Wednesday, August 13, 2008

Mo Commodities, Mo Problems

Interesting piece at Unenumerated talking about the creation of commodity backed currency.
We may be seeing only the first stages of a switch from floating currencies, which may be proving to be unworkable, to commodity-backed currencies. Floating currencies were and are a great historical experiment, and there is no guarantee that such experiments will work out in the long run. By serving monetary functions such as stores of value and hedges against currency-denominated debt, commodity index ETFs and ETNs are starting to serve as monetary substitutes. But the benefits so far have been limited to investors and other big players.
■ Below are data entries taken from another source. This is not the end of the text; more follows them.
Simulation summary

| Compound | System | Method | Remark | Result |
|---|---|---|---|---|
| amorphous HfO2 surface with an OH density of 6.7 nm⁻² | tricarbonyl(trimethylenemethane)ruthenium adsorbed, 1.19 nm² cell | transition-state theory on optB88-vdW//r²SCAN+rVV10 | not checked against measurements; one patch of a glass that a learned potential made | Arrhenius activation energy of molecular desorption at 250 °C 0.84 eV; common logarithm of k_des in s⁻¹ for the molecularly adsorbed species leaving intact at 150 °C 7.0; common logarithm of k_des in s⁻¹ for the molecularly adsorbed species leaving intact at 250 °C 8.9; common logarithm of k_des in s⁻¹ for the molecularly adsorbed species leaving intact at 350 °C 10.2; common logarithm of k_des in s⁻¹ for the molecularly adsorbed species leaving intact at 450 °C 11.1 |
| bare ruthenium(0001) | HfCl4 adsorbed on a full inhibitor layer of HCOOH (bound by HCOOH → CHO2* + ½ H2; 7.6 per nm²), less one molecule per cell,, 1.57 nm² cell | transition-state theory on optB88-vdW//r²SCAN+rVV10 | not checked against measurements; the inhibitors move aside, over an unknown barrier; with estimated vibrations | Arrhenius activation energy of molecular desorption at 250 °C 1.69 eV; common logarithm of k_des in s⁻¹ for the molecularly adsorbed species leaving intact at 150 °C -3.2; common logarithm of k_des in s⁻¹ for the molecularly adsorbed species leaving intact at 250 °C 0.7; common logarithm of k_des in s⁻¹ for the molecularly adsorbed species leaving intact at 350 °C 3.3 |
| amorphous Si3N4 with 4.3 NH2 and 4.3 NH per nm² | bis(ethylcyclopentadienyl)ruthenium adsorbed on a full inhibitor layer of methanesulfonic acid (bound by MeSO3H + NH2* → CH3SO3* + NH3; 3.4 per nm²), 1.16 nm² cell | transition-state theory on HSE06-D3(BJ)//r²SCAN+rVV10 | not checked against measurements; one patch of a glass that a learned potential made; the slab has a lower form; with estimated vibrations | Arrhenius activation energy of molecular desorption at 250 °C 0.73 eV; common logarithm of k_des in s⁻¹ for the molecularly adsorbed species leaving intact at 150 °C 9.6; common logarithm of k_des in s⁻¹ for the molecularly adsorbed species leaving intact at 250 °C 11.2; common logarithm of k_des in s⁻¹ for the molecularly adsorbed species leaving intact at 350 °C 12.4 |
| bare Mo(110) | MoCl5 adsorbed on a full inhibitor layer of 3-hexyne (bound by hexyne → C6H9* + ½ H2; 3.3 per nm²), 1.54 nm² cell | transition-state theory on r²SCAN+rVV10 | not checked against measurements; each molecule is taken to wait as the bound ion; the adsorbed precursor is ionized, so this holds only at about one per cell; with estimated vibrations | Arrhenius activation energy of molecular desorption at 400 °C 1.52 eV; log₁₀ of the Arrhenius prefactor for desorption of the intact molecule, in s⁻¹, at 400 °C 16.8; common logarithm of k_des in s⁻¹ for the molecularly adsorbed species leaving intact at 250 °C 2.2; common logarithm of k_des in s⁻¹ for the molecularly adsorbed species leaving intact at 400 °C 5.5; common logarithm of k_des in s⁻¹ for the molecularly adsorbed species leaving intact at 550 °C 7.5 |
| amorphous SiO2 surface with an OH density of 4.1 nm⁻² | bis(ethylcyclopentadienyl)ruthenium adsorbed on a full inhibitor layer of methanesulfonic acid (bound by MeSO3H + OH* → CH3SO3* + H2O; 3.4 per nm²), 1.45 nm² cell | transition-state theory on rev-vdW-DF2//r²SCAN+rVV10 | not checked against measurements; one patch of a glass that a learned potential made; the slab has a lower form; with estimated vibrations | Arrhenius activation energy of molecular desorption at 250 °C 0.58 eV; common logarithm of k_des in s⁻¹ for the molecularly adsorbed species leaving intact at 150 °C 11.3; common logarithm of k_des in s⁻¹ for the molecularly adsorbed species leaving intact at 250 °C 12.7 |
| bare tungsten(110) | (diisopropylamino)silane adsorbed on a full inhibitor layer of (dimethylamino)trimethylsilane (bound by SiMe3(NMe2) → SiC5H14N* + ½ H2; 2.0 per nm²), less one molecule per cell,, 1.48 nm² cell | transition-state theory on r²SCAN+rVV10 | not checked against measurements; with estimated vibrations | Arrhenius activation energy of molecular desorption at 250 °C 3.64 eV; log₁₀ of the Arrhenius prefactor for desorption of the intact molecule, in s⁻¹, at 250 °C 18.7; common logarithm of k_des in s⁻¹ for the molecularly adsorbed species leaving intact at 150 °C -24.6; common logarithm of k_des in s⁻¹ for the molecularly adsorbed species leaving intact at 250 °C -16.3; common logarithm of k_des in s⁻¹ for the molecularly adsorbed species leaving intact at 350 °C -10.7 |
| O-covered TiN(111) (1 ML O in the sites the next N layer would occupy), 1/3 of the O carrying H | trimethoxy(propyl)silane adsorbed, 0.93 nm² cell | transition-state theory on r²SCAN+rVV10 | not checked against measurements; includes a surface proton's move | Arrhenius activation energy of molecular desorption at 250 °C 1.16 eV; log₁₀ of the Arrhenius prefactor for desorption of the intact molecule, in s⁻¹, at 250 °C 19.4; common logarithm of k_des in s⁻¹ for the molecularly adsorbed species leaving intact at 150 °C 5.5; common logarithm of k_des in s⁻¹ for the molecularly adsorbed species leaving intact at 250 °C 8.2; common logarithm of k_des in s⁻¹ for the molecularly adsorbed species leaving intact at 350 °C 10.0; common logarithm of k_des in s⁻¹ for the molecularly adsorbed species leaving intact at 450 °C 11.2 |
| amorphous Al2O3 with 7.2 OH per nm² | bis(ethylcyclopentadienyl)ruthenium adsorbed, 1.11 nm² cell | transition-state theory on optB88-vdW//r²SCAN+rVV10 | not checked against measurements; includes a surface proton's move; one patch of a glass that a learned potential made; the slab has a lower form | Arrhenius activation energy of molecular desorption at 250 °C 1.23 eV; common logarithm of k_des in s⁻¹ for the molecularly adsorbed species leaving intact at 150 °C 3.2; common logarithm of k_des in s⁻¹ for the molecularly adsorbed species leaving intact at 250 °C 6.0; common logarithm of k_des in s⁻¹ for the molecularly adsorbed species leaving intact at 350 °C 7.9; common logarithm of k_des in s⁻¹ for the molecularly adsorbed species leaving intact at 450 °C 9.2 |
| amorphous Ta2O5 with 4.7 OH per nm² | Mo(CO)6 adsorbed, 1.27 nm² cell | transition-state theory on optB88-vdW//r²SCAN+rVV10 | not checked against measurements; one patch of a glass that a learned potential made; the slab has a lower form | Arrhenius activation energy of molecular desorption at 250 °C 0.80 eV; common logarithm of k_des in s⁻¹ for the molecularly adsorbed species leaving intact at 150 °C 7.7; common logarithm of k_des in s⁻¹ for the molecularly adsorbed species leaving intact at 250 °C 9.5; common logarithm of k_des in s⁻¹ for the molecularly adsorbed species leaving intact at 350 °C 10.8; common logarithm of k_des in s⁻¹ for the molecularly adsorbed species leaving intact at 450 °C 11.6 |
| bare Cu(111) | RuO4 adsorbed on a full inhibitor layer of trichloro(propyl)silane (bound by Si(nPr)Cl3 → SiC3H7Cl2* + Cl*; 2.0 per nm²), less one molecule per cell,, 1.48 nm² cell | transition-state theory on r²SCAN+rVV10 | not checked against measurements; with estimated vibrations | Arrhenius activation energy of molecular desorption at 250 °C 3.62 eV; log₁₀ of the Arrhenius prefactor for desorption of the intact molecule, in s⁻¹, at 250 °C 17.0; common logarithm of k_des in s⁻¹ for the molecularly adsorbed species leaving intact at 150 °C -26.1; common logarithm of k_des in s⁻¹ for the molecularly adsorbed species leaving intact at 250 °C -17.8; common logarithm of k_des in s⁻¹ for the molecularly adsorbed species leaving intact at 350 °C -12.2 |
| amorphous MoO3, OH coverage 4.1 nm⁻² (native MoOx model) | bis(ethylcyclopentadienyl)ruthenium adsorbed, 1.46 nm² cell | transition-state theory on r²SCAN+rVV10 | not checked against measurements; an electron probably moves on adsorption; its electronic state is in doubt; one patch of a glass that a learned potential made; the adsorbed molecule is an ion | Arrhenius activation energy of molecular desorption at 250 °C 1.36 eV; log₁₀ of the Arrhenius prefactor for desorption of the intact molecule, in s⁻¹, at 250 °C 16.7; common logarithm of k_des in s⁻¹ for the molecularly adsorbed species leaving intact at 150 °C 0.5; common logarithm of k_des in s⁻¹ for the molecularly adsorbed species leaving intact at 250 °C 3.7; common logarithm of k_des in s⁻¹ for the molecularly adsorbed species leaving intact at 350 °C 5.7; common logarithm of k_des in s⁻¹ for the molecularly adsorbed species leaving intact at 450 °C 7.2 |
| Si0.5Ge0.5(100)-p(2×2) (bare surface, buckled dimers) | Ge2H6 adsorbed, 1.22 nm² cell | transition-state theory on optB88-vdW//r²SCAN+rVV10 | not checked against measurements; one random arrangement of the alloy | Arrhenius activation energy of molecular desorption at 250 °C 0.60 eV; common logarithm of k_des in s⁻¹ for the molecularly adsorbed species leaving intact at 150 °C 8.9; common logarithm of k_des in s⁻¹ for the molecularly adsorbed species leaving intact at 250 °C 10.3; common logarithm of k_des in s⁻¹ for the molecularly adsorbed species leaving intact at 350 °C 11.2; common logarithm of k_des in s⁻¹ for the molecularly adsorbed species leaving intact at 450 °C 11.9 |
| Cu2O(100) with 5.6 bridging OH per 100 Å² (model for the native oxide on copper) | pentakis(dimethylamido)tantalum adsorbed, 1.43 nm² cell | transition-state theory on rev-vdW-DF2//r²SCAN+rVV10 | not checked against measurements | Arrhenius activation energy of molecular desorption at 250 °C 0.77 eV; common logarithm of k_des in s⁻¹ for the molecularly adsorbed species leaving intact at 150 °C 9.7; common logarithm of k_des in s⁻¹ for the molecularly adsorbed species leaving intact at 250 °C 11.5; common logarithm of k_des in s⁻¹ for the molecularly adsorbed species leaving intact at 350 °C 12.6 |
| amorphous TiO2 surface with an OH density of 4.1 nm⁻² | MoCl5 adsorbed on a full inhibitor layer of acetic acid (bound by AcOH + OH* → C2H3O2* + H2O; 4.1 per nm²), less one molecule per cell,, 1.46 nm² cell | transition-state theory on optB88-vdW//r²SCAN+rVV10 | not checked against measurements; one patch of a glass that a learned potential made; with estimated vibrations | Arrhenius activation energy of molecular desorption at 400 °C 1.16 eV; common logarithm of k_des in s⁻¹ for the molecularly adsorbed species leaving intact at 250 °C 7.4; common logarithm of k_des in s⁻¹ for the molecularly adsorbed species leaving intact at 400 °C 9.9; common logarithm of k_des in s⁻¹ for the molecularly adsorbed species leaving intact at 550 °C 11.5 |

Those saving for retirement or who will have to pay for their child's education are benefitting from the use of commodity long positions to stablize pension and endowment funds against falling currencies and protect them against future inflation. But we still have to take our wages in floating currencies, hold our checking and savings accounts in floating currencies, and pay or be paid our debts in floating currencies. Can commodity money move from Wall Street to Main Street

This sounds like a good idea to me. More transparency should result in a much more sound fiscal system over the long term. On the down side, there is a higher risk of visible volatility due to the impossiblity of a central bank and the unification of the whole world behind one currency (regional currencies are good at readjusting sticky prices like wages).

There is just one problem: Gresham's Law. The government has one great weapon against sound money - it can accept only fiat money at tax time.

My guess is that the world will start to move to a two tiered currency system, with commodity backed currency used by institutions and for long-term investment, and fiat currency used for short term value storage and transactions.